## Assignment
Reading through the lines below, count those that include the string "Bohr"; the answer is that number and nothing else.
━━ Records shown
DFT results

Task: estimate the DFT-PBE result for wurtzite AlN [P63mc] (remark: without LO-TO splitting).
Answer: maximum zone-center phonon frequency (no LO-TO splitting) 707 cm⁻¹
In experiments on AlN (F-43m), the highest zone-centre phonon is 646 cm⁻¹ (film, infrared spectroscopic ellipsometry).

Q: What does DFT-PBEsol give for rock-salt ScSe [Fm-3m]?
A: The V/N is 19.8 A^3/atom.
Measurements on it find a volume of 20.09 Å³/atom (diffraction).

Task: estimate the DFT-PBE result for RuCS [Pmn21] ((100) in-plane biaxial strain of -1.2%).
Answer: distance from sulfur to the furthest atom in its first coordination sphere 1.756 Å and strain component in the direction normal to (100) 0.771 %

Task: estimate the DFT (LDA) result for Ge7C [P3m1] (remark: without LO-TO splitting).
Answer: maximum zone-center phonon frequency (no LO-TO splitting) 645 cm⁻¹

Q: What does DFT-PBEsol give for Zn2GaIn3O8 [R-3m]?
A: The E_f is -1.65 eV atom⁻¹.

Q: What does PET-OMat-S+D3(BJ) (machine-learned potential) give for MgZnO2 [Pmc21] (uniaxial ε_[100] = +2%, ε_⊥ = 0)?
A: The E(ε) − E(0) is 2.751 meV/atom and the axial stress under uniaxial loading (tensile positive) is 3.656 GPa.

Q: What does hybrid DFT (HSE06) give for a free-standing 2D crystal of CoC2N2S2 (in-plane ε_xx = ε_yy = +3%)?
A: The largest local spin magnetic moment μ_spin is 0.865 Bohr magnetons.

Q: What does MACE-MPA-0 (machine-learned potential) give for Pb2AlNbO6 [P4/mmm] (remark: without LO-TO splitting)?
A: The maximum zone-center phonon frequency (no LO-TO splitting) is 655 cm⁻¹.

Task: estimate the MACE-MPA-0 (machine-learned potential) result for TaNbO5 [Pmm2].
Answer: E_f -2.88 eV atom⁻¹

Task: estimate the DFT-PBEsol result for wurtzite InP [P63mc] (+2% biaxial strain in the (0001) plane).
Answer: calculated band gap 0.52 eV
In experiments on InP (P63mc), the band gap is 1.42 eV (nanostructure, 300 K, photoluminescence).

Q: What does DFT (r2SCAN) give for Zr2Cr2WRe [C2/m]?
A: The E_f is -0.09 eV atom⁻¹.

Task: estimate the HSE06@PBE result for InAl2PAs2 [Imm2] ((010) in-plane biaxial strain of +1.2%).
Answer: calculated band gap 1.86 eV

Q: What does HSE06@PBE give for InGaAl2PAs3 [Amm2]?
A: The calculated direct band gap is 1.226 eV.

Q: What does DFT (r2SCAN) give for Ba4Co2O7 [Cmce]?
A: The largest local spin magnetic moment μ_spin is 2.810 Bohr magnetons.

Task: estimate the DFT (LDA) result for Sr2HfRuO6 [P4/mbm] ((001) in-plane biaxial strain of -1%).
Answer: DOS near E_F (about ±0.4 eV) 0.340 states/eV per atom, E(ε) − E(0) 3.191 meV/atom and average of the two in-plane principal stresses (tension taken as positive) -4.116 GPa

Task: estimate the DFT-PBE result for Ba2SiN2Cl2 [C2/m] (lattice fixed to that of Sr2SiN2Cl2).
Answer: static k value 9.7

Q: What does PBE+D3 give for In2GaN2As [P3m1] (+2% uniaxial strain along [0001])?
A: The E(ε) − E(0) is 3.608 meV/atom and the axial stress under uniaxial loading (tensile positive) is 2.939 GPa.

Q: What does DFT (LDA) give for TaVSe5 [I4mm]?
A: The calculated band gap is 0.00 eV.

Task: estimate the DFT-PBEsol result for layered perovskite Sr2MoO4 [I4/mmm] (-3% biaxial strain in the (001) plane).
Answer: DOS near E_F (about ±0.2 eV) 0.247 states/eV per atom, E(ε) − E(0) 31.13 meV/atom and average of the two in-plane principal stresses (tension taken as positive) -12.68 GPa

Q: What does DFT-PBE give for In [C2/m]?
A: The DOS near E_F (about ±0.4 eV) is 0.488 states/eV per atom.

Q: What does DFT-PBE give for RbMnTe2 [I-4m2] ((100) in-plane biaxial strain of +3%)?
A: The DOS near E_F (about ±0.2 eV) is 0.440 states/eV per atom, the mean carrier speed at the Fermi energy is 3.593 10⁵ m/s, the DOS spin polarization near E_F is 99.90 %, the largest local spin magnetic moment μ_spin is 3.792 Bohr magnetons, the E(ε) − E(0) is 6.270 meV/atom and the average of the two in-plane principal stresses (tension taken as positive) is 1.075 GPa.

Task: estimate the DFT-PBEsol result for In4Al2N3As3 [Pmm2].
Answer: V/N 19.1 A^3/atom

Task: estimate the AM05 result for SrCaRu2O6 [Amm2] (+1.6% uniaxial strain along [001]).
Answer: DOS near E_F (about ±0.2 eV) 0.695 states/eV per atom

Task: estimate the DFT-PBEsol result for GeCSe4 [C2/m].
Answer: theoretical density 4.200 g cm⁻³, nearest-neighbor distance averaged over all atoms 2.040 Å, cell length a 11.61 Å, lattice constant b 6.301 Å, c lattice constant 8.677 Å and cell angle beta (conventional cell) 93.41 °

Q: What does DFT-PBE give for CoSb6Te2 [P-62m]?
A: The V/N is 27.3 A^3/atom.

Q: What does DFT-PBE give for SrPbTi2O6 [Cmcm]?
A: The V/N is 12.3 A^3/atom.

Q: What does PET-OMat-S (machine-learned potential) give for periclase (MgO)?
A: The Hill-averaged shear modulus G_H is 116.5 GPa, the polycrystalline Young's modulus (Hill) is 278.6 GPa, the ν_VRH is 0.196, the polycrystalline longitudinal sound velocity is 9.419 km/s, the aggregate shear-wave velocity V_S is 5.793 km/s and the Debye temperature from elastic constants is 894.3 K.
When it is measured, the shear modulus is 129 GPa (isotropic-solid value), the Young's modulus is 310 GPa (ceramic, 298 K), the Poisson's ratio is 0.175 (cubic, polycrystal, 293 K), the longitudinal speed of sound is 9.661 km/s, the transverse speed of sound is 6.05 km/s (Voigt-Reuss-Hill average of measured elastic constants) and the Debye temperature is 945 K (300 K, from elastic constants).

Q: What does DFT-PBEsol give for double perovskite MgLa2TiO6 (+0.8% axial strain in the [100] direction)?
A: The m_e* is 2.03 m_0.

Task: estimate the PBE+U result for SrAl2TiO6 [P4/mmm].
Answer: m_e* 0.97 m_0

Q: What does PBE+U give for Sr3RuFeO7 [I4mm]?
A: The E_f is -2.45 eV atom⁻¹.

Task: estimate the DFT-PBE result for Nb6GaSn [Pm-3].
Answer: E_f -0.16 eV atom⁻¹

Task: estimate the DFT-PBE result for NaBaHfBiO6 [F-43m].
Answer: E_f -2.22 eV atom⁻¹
━━━━
## Reply
3